DREAM: Domain-aware Reasoning for Efficient Autonomous Underwater Monitoring
Zhenqi Wu, Abhinav Modi, Angelos Mavrogiannis, Kaustubh Joshi, Nikhil Chopra, Yiannis Aloimonos, Nare Karapetyan, Ioannis Rekleitis, Xiaomin Lin
TL;DR
DREAM addresses persistent underwater monitoring by combining domain knowledge with a Vision Language Model in a three‑layer architecture: perception, cognitive‑aware planning with Chain‑of‑Thought, and control. It builds a persistent occupancy map from multimodal sensing and uses a VLM‑guided planner to generate high‑level actions that efficiently cover target objects like oysters and shipwrecks while enforcing safety. Across simulations and a real‑world tank test, DREAM outperforms a state‑of‑the‑art baseline and a vanilla VLM approach in time efficiency and coverage, demonstrating practical feasibility for long‑term marine monitoring.

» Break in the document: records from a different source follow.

First-principles data

Sc4Co4Ge7 in I4/mmm, tetragonal / r²SCAN, from the optical spectrum / intraband plasma frequency: 1.63 eV
K2Zn3SnP4 in Cm, monoclinic / TASK / calculated direct–fundamental bandgap difference (TASK): 0.00 eV
Ba2Ga3Sn in Pmm2, orthorhombic / r²SCAN / bulk modulus B0: 42 GPa
GaRh2V3O12 in P-1, triclinic / r²SCAN+U / bulk modulus B0: 109 GPa
Dy3Cd8 in R-3m, rhombohedral / r²SCAN+rVV10 / mean interband contribution to Im ε between 800 and 2500 nm: 40.7 / mean absorption cross section per unit volume of a small sphere in water at wavelengths from 700 to 1350 nm: 4.7 μm² per μm³ / mean absorption cross section per unit volume of a small sphere in water at wavelengths from 400 to 700 nm: 14.2 μm² per μm³
TaSi in Pnma, orthorhombic / r²SCAN / formation energy per atom: -0.4 eV per atom
Ga2SiO5 in I41/amd, temperature: 300, grain: 20 / Boltzmann equation in PET-MAD, on a structure that the potential relaxed and DFT didn't / Tr(κL)/3 at room temperature (BTE, ML interatomic potential): 10.84 W/mK / highest principal lattice thermal conductivity at room temperature from the Peierls–Boltzmann equation with a machine-learned force field: 13.34 W/mK / lattice thermal conductivity along the least conductive direction at room temperature (BTE, machine-learned potential): 5.83 W/mK / κL anisotropy (max/min) at room temperature from the phonon BTE with an ML potential: 2.29 / mean phonon thermal conductivity κph at room temperature for isotopically pure material (Boltzmann transport, machine-learned force field): 10.92 W/mK / average phonon linewidth-to-frequency ratio at room temperature from the Boltzmann transport equation with a machine-learned interatomic potential: 2.09 %
Mg2CdZn2Se5(221) slab in C2, monoclinic / r²SCAN / surface energy per unit area: 0.5 J/m^2
Ca4ZnO5 in I4, tetragonal / r²SCAN / bulk modulus B0: 116 GPa
Sr2Cu2NpS5(10-1) slab in C2/m, monoclinic / r²SCAN / VBM depth below vacuum: 5.1 eV
zincblende gallium bismuthide(331) slab / r²SCAN+rVV10 / surface energy per unit area: 0.6 J/m^2
chalcopyrite MgSiAs2 in I-42d / r²SCAN, without spin-orbit coupling, over all directions / average electron effective mass: 0.36 m₀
{"formula": "Cs2H4AsPO8", "sg": "Pm", "xc": "PBE", "mean nearest-neighbour (NN) distance of arsenic for a coordination number of 4 [Å]": 1.723, "mean nearest-neighbour (NN) distance of phosphorus for a coordination number of 4 [Å]": 1.561}
{"formula": "In2Ga3AlSb5As", "sg": "Cm", "xc": "r²SCAN", "mean nearest-neighbour (NN) distance of arsenic for a coordination number of 4 [Å]": 2.570, "mean nearest-neighbour (NN) distance of antimony for a coordination number of 4 [Å]": 2.715}
{"formula": "ordered Ga0.6Al0.4As", "sg": "Cm", "xc": "LDA", "mean nearest-neighbour (NN) distance of arsenic for a coordination number of 4 [Å]": 2.436}
{"formula": "In6Al2As5PSb2", "sg": "Imm2", "xc": "r²SCAN", "mean nearest-neighbour (NN) distance of arsenic for a coordination number of 4 [Å]": 2.619}
{"formula": "Ga4AlAs2PSb2", "sg": "Cm", "xc": "PBE", "mean nearest-neighbour (NN) distance of arsenic for a coordination number of 4 [Å]": 2.508, "mean nearest-neighbour (NN) distance of phosphorus for a coordination number of 4 [Å]": 2.428}
{"formula": "InAlAsP", "sg": "Cm", "xc": "r²SCAN", "mean nearest-neighbour (NN) distance of arsenic for a coordination number of 4 [Å]": 2.534, "mean nearest-neighbour (NN) distance of phosphorus for a coordination number of 4 [Å]": 2.480}
{"formula": "In3Ga3AsPSb4", "sg": "Cm", "xc": "PBE", "mean nearest-neighbour (NN) distance of arsenic for a coordination number of 4 [Å]": 2.612, "mean nearest-neighbour (NN) distance of phosphorus for a coordination number of 4 [Å]": 2.531}
{"formula": "Ga4Al2As3P3", "sg": "P1", "xc": "r²SCAN", "mean nearest-neighbour (NN) distance of arsenic for a coordination number of 4 [Å]": 2.444}
{"formula": "In4GaAlAs6", "sg": "Cm", "xc": "PBE", "mean nearest-neighbour (NN) distance of arsenic for a coordination number of 4 [Å]": 2.616}
{"formula": "CsH2AsO4 (caesium dihydrogen arsenate)", "sg": "P21/m", "xc": "PBE", "mean nearest-neighbour (NN) distance of arsenic for a coordination number of 4 [Å]": 1.726}
{"formula": "BiSbAs2O8", "sg": "Pm", "xc": "PBEsol", "remark": "doubtful", "mean nearest-neighbour (NN) distance of arsenic for a coordination number of 4 [Å]": 1.702}
{"formula": "Rb2Cd8AsP5", "sg": "P2/m", "xc": "PBE", "mean nearest-neighbour (NN) distance of arsenic for a coordination number of 4 [Å]": 2.840, "mean nearest-neighbour (NN) distance of phosphorus for a coordination number of 4 [Å]": 2.637}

This work advances autonomous underwater surveillance by enabling environment‑aware decision making, persistent memory, and robust low‑level control, with open‑source releases planned for datasets, environments, and code.
Abstract
The ocean is warming and acidifying, increasing the risk of mass mortality events for temperature-sensitive shellfish such as oysters. This motivates the development of long-term monitoring systems. However, human labor is costly and long-duration underwater work is highly hazardous, thus favoring robotic solutions as a safer and more efficient option. To enable underwater robots to make real-time, environment-aware decisions without human intervention, we must equip them with an intelligent "brain." This highlights the need for persistent,wide-area, and low-cost benthic monitoring. To this end, we present DREAM, a Vision Language Model (VLM)-guided autonomy framework for long-term underwater exploration and habitat monitoring. The results show that our framework is highly efficient in finding and exploring target objects (e.g., oysters, shipwrecks) without prior location information. In the oyster-monitoring task, our framework takes 31.5% less time than the previous baseline with the same amount of oysters. Compared to the vanilla VLM, it uses 23% fewer steps while covering 8.88% more oysters. In shipwreck scenes, our framework successfully explores and maps the wreck without collisions, requiring 27.5% fewer steps than the vanilla model and achieving 100% coverage, while the vanilla model achieves 60.23% average coverage in our shipwreck environments.